After seeming shell-shocked in the first quarter, the visitors had roared back into the game and at the heart of this were two men – Danny Care and Billy Vunipola.
Why, then, were these two subbed off in the 61st and 65th minute respectively? England’s dominance was reversed and the French sensed a way back into the match.
Brad Barritt was brought on for Jack Nowell, leaving England with no recognised wingers on the pitch.
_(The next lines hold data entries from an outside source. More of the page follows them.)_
Relaxed crystal structures

Sr2H3Br (P-3m1), relaxed in r2SCAN:
{"group": "P-3m1", "cell": {"a": 4.164, "c": 7.223}, "sites": [["Sr", "2d", "1/3", "2/3", 0.1913], ["H", "1a", 0, 0, 0], ["H", "2d", "1/3", "2/3", 0.8481], ["Br", "1b", 0, 0, 0.5]]}

SrBr2 (Pca21), relaxed in r2SCAN:
{"group": "Pca2_1", "cell": {"a": 7.637, "b": 7.316, "c": 7.367}, "sites": [["Sr", "4a", 0.0438, 0.2746, 0.25], ["Br", "4a", 0.3817, 0.0846, 0.1244], ["Br", "4a", 0.25, 0.5555, -0.0094]]}

SrBr2 (Pmn21), relaxed in r2SCAN:
{"group": "Pmn2_1", "cell": {"a": 4.824, "b": 7.431, "c": 5.804}, "sites": [["Sr", "2a", 0, 0.2277, 0], ["Br", "2a", 0, 0.0537, 0.5047], ["Br", "2a", 0, 0.5656, 0.312]]}

Sr6MgH12Br2 (P-3), relaxed in r2SCAN:
{"group": "P-3", "cell": {"a": 9.615, "c": 4.111}, "sites": [["Sr", "6g", 0.0997, 0.3877, 0.2537], ["Mg", "1a", 0, 0, 0], ["H", "6g", 0.0546, 0.624, 0.2496], ["H", "6g", 0.1054, 0.2179, 0.7725], ["Br", "2d", "1/3", "2/3", 0.7529]]}

Sr6CaH12Br2 (P-6), relaxed in r2SCAN:
{"group": "P-6", "cell": {"a": 9.935, "c": 3.987}, "sites": [["Sr", "3j", 0.4045, 0.0998, 0], ["Sr", "3k", 0.1078, 0.7195, 0.5], ["Ca", "1a", 0, 0, 0], ["H", "3j", 0.1177, 0.2607, 0], ["H", "3j", 0.4242, 0.3636, 0], ["H", "3k", 0.0509, 0.4382, 0.5], ["H", "3k", 0.2071, 0.1029, 0.5], ["Br", "1c", "1/3", "2/3", 0], ["Br", "1f", "2/3", "1/3", 0.5]]}

Sr6CaH12Br2 (P-6), relaxed in PBEsol:
{"group": "P-6", "cell": {"a": 9.778, "c": 3.944}, "sites": [["Sr", "3j", 0.4044, 0.0998, 0], ["Sr", "3k", 0.108, 0.7196, 0.5], ["Ca", "1a", 0, 0, 0], ["H", "3j", 0.1199, 0.262, 0], ["H", "3j", 0.4246, 0.3636, 0], ["H", "3k", 0.0519, 0.4394, 0.5], ["H", "3k", 0.2057, 0.0984, 0.5], ["Br", "1c", "1/3", "2/3", 0], ["Br", "1f", "2/3", "1/3", 0.5]]}

Sr6CdH12Br2 (P-3), relaxed in r2SCAN:
{"group": "P-3", "cell": {"a": 9.646, "c": 4.12}, "sites": [["Sr", "6g", 0.1004, 0.3892, 0.2529], ["Cd", "1a", 0, 0, 0], ["H", "6g", 0.0546, 0.6246, 0.2493], ["H", "6g", 0.1085, 0.2227, 0.7669], ["Br", "2d", "1/3", "2/3", 0.752]]}

Sr6ZnH12Br2 (P-3), relaxed in r2SCAN:
{"group": "P-3", "cell": {"a": 9.395, "c": 4.179}, "sites": [["Sr", "6g", 0.0957, 0.3806, 0.2514], ["Zn", "1a", 0, 0, 0], ["H", "6g", 0.054, 0.624, 0.2496], ["H", "6g", 0.0877, 0.2013, 0.7743], ["Br", "2d", "1/3", "2/3", 0.7512]]}

LiSrBr3 (R3c), relaxed in r2SCAN:
{"group": "R3c", "cell": {"a": 7.325, "c": 19.433}, "sites": [["Li", "6a", 0, 0, 0], ["Sr", "6a", 0, 0, 0.2959], ["Br", "18b", 0.0541, 0.3385, 0.0715]]}

LiSrBr3 (P63/mmc), relaxed in r2SCAN:
{"group": "P6_3/mmc", "cell": {"a": 4.56, "c": 17.942}, "sites": [["Li", "2c", "1/3", "2/3", 0.25], ["Sr", "2a", 0, 0, 0], ["Br", "2b", 0, 0, 0.25], ["Br", "4f", "1/3", "2/3", 0.0853]]}

LiSrIBr2 (P63/mmc), relaxed in r2SCAN:
{"group": "P6_3/mmc", "cell": {"a": 5.061, "c": 15.238}, "sites": [["Li", "2c", "1/3", "2/3", 0.25], ["Sr", "2a", 0, 0, 0], ["I", "2b", 0, 0, 0.25], ["Br", "4f", "1/3", "2/3", 0.0757]]}

LiSrBrCl2 (P63/mmc), relaxed in r2SCAN:
{"group": "P6_3/mmc", "cell": {"a": 4.85, "c": 13.576}, "sites": [["Li", "2c", "1/3", "2/3", 0.25], ["Sr", "2a", 0, 0, 0], ["Br", "2b", 0, 0, 0.25], ["Cl", "4f", "1/3", "2/3", 0.0746]]}

NaSrBr3 (P63mc), relaxed in PBEsol:
{"group": "P6_3mc", "cell": {"a": 4.974, "c": 16.152}, "sites": [["Sr", "2a", 0, 0, 0.016], ["Na", "2b", "1/3", "2/3", 0.2481], ["Br", "2a", 0, 0, 0.2168], ["Br", "2b", "1/3", "2/3", 0.0697], ["Br", "2b", "1/3", "2/3", 0.4261]]}

NaSrBrCl2 (P63mc), relaxed in r2SCAN:
{"group": "P6_3mc", "cell": {"a": 4.89, "c": 14.846}, "sites": [["Sr", "2a", 0, 0, 0.011], ["Na", "2b", "1/3", "2/3", 0.2511], ["Br", "2a", 0, 0, 0.2349], ["Cl", "2b", "1/3", "2/3", 0.0682], ["Cl", "2b", "1/3", "2/3", 0.432]]}

NaSrBrCl2 (P63mc), relaxed in PBEsol:
{"group": "P6_3mc", "cell": {"a": 4.843, "c": 14.845}, "sites": [["Sr", "2a", 0, 0, 0.009], ["Na", "2b", "1/3", "2/3", 0.2473], ["Br", "2a", 0, 0, 0.2255], ["Cl", "2b", "1/3", "2/3", 0.0631], ["Cl", "2b", "1/3", "2/3", 0.4286]]}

Is it any surprise that France’s winning try was scored down the wing where Luther Burrell – an excellent centre but a bit-part winger at best – was supposed to be defending?
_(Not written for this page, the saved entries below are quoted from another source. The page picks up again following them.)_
Relaxed surfaces of Mn4NaCa3Sn4 (P4mm)

Miller indices refer to the conventional cell with roughly a = 6.4 Å, c = 7.5 Å. A slab's termination, or an adsorbate's site, needn't be the most stable one. Unless it was free, the lattice is the bulk crystal's, which may come from another functional.

A (001) slab (6 Ca, 8 Mn, 2 Na and 8 Sn atoms), relaxed in r2SCAN with the first 8 atoms held:
24
Lattice="6.3227 0 0 0 6.3227 0 0 0 27.5538" pbc="T T F"
Sn 3.161 0 11.696
Sn 0 3.161 11.696
Na 0 0 12.542
Ca 3.161 3.161 12.457
Ca 3.161 0 15.012
Ca 0 3.161 15.012
Sn 0 0 15.794
Sn 3.161 3.161 15.814
Ca 3.161 0 7.635
Ca 0 3.161 7.635
Sn 0 0 8.221
Sn 3.161 3.161 8.323
Mn 1.551 1.551 10.02
Mn 4.772 1.551 10.02
Mn 1.551 4.772 10.02
Mn 4.772 4.772 10.02
Mn 1.561 1.561 17.507
Mn 4.762 1.561 17.506
Mn 1.561 4.762 17.506
Mn 4.762 4.762 17.507
Sn 3.161 0 19.209
Sn 0 3.161 19.209
Ca 3.161 3.161 19.883
Na 0 0 20.048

Barritt may be a brilliant defender, but is it really worth bringing him on if it means having to shift a centre out of position to the wing?
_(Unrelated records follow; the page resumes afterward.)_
Relaxed structures: Cs2TiF4Cl2

Films of Cs2TiF4Cl2 with (010) faces were cut to different thicknesses. Each has the bulk's composition, and bare surfaces. Indices refer to the conventional cell of the ordered crystal (C2/m). The in-plane lattice was held at the bulk's, and all atoms relaxed.

The (010) surface of Cs2TiF4Cl2 (C2/m), 3.4 Å film, relaxed in PBEsol:
9
Lattice="9.8276 0.047 0 -1.1136 7.0636 0 0 0 15.6399" pbc="T T F"
F 4.663 2.219 6.558
F 4.051 4.892 6.558
Cs 6.793 0.494 7.82
Cl 2.024 3.018 7.82
Ti 4.357 3.555 7.82
Cl 6.69 4.093 7.82
Cs 1.922 6.617 7.82
F 4.663 2.219 9.082
F 4.051 4.892 9.082

The (010) surface of Cs2TiF4Cl2 (C2/m), 6.9 Å film, relaxed in PBEsol:
18
Lattice="9.8276 0.047 0 -1.1136 7.0636 0 0 0 19.0649" pbc="T T F"
F 4.567 2.151 6.842
F 4.147 4.96 6.842
Cs 7.003 0.369 7.915
Cl 2.01 3.07 7.918
Cl 6.704 4.04 7.918
Cs 1.711 6.742 7.915
Ti 4.357 3.555 8.022
F 4.791 2.35 9.385
F 3.923 4.761 9.385
F 9.394 1.253 9.68
F -0.68 5.858 9.68
Ti 0 0 11.043
Cl 2.347 0.485 11.147
Cs 7.182 3.234 11.15
Cs 1.532 3.877 11.15
Cl 6.367 6.626 11.147
F -0.21 1.405 12.223
F 8.924 5.706 12.223

The (010) surface of Cs2TiF4Cl2 (C2/m), 10.3 Å film, relaxed in PBEsol:
27
Lattice="9.8276 0.047 0 -1.1136 7.0636 0 0 0 22.4899" pbc="T T F"
F 4.331 2.158 6.627
F 4.383 4.952 6.627
Cl 6.742 3.517 7.807
Cl 1.972 3.593 7.807
Ti 4.357 3.555 7.809
Cs 2.65 0.047 7.955
Cs 6.064 7.064 7.955
F 4.326 2.273 9.202
F 4.388 4.838 9.202
F 0.371 1.238 9.923
F 8.343 5.873 9.923
Ti 0 0 11.245
Cl 7.503 0.646 11.245
Cs 2.265 3.229 11.245
Cs 6.449 3.882 11.245
Cl 1.211 6.465 11.245
F 0.371 1.238 12.567
F 8.343 5.873 12.567
F 4.326 2.273 13.288
F 4.388 4.838 13.288
Cs 2.65 0.047 14.535
Cs 6.064 7.064 14.535
Cl 6.742 3.517 14.683
Cl 1.972 3.593 14.683
Ti 4.357 3.555 14.68
F 4.331 2.158 15.863
F 4.383 4.952 15.863

The (010) surface of Cs2TiF4Cl2 (C2/m), 13.7 Å film, relaxed in PBEsol:
36
Lattice="9.8276 0.047 0 -1.1136 7.0636 0 0 0 25.915" pbc="T T F"
F 4.283 2.166 6.629
F 4.431 4.945 6.629
Cl 6.742 3.431 7.81
Ti 4.357 3.555 7.817
Cl 1.972 3.68 7.81
Cs 2.585 0.103 7.947
Cs 6.129 7.008 7.947
F 4.268 2.282 9.21
F 4.446 4.829 9.21
F 0.308 1.251 9.878
F 8.406 5.86 9.878
Ti 0 0 11.207
Cs 2.186 3.301 11.225
Cs 6.528 3.81 11.225
Cl 7.478 0.491 11.255
Cl 1.236 6.62 11.255
F 0.248 1.287 12.518
F 8.466 5.824 12.518
F 4.109 2.268 13.397
F 4.605 4.842 13.397
Cs 2.171 0.255 14.69
Cl 6.707 3.112 14.66
Ti 4.357 3.555 14.708
Cl 2.007 3.999 14.66
Cs 6.543 6.856 14.69
F 4.049 2.304 16.037
F 4.665 4.806 16.037
F 0.089 1.274 16.705
F 8.626 5.837 16.705
Cs 1.772 3.453 17.967
Cs 6.942 3.658 17.967
Ti 0 0 18.098
Cl 7.443 0.172 18.105
Cl 1.271 6.939 18.105
F 0.074 1.389 19.286
F 8.64 5.721 19.286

Earlier on, the excellent Joe Marler and Dylan Hartley had also vacated the front row with Mako Vunipola and Tom Youngs taking their places.
Vunipola and Youngs senior are excellent players in their own right, but where they excel is in the loose – their set-piece play can be shaky at times, and against a pack as imposing as the French it seemed a strange decision.
Predictably, England began to suffer in the scrum and line-out and French confidence continued to grow as England failed to set a platform from which to drive home their dominance.
So while there were plenty of positives for England to take away from Paris, there were no points. Lancaster must look at his bench policy ahead of the Scotland game next weekend.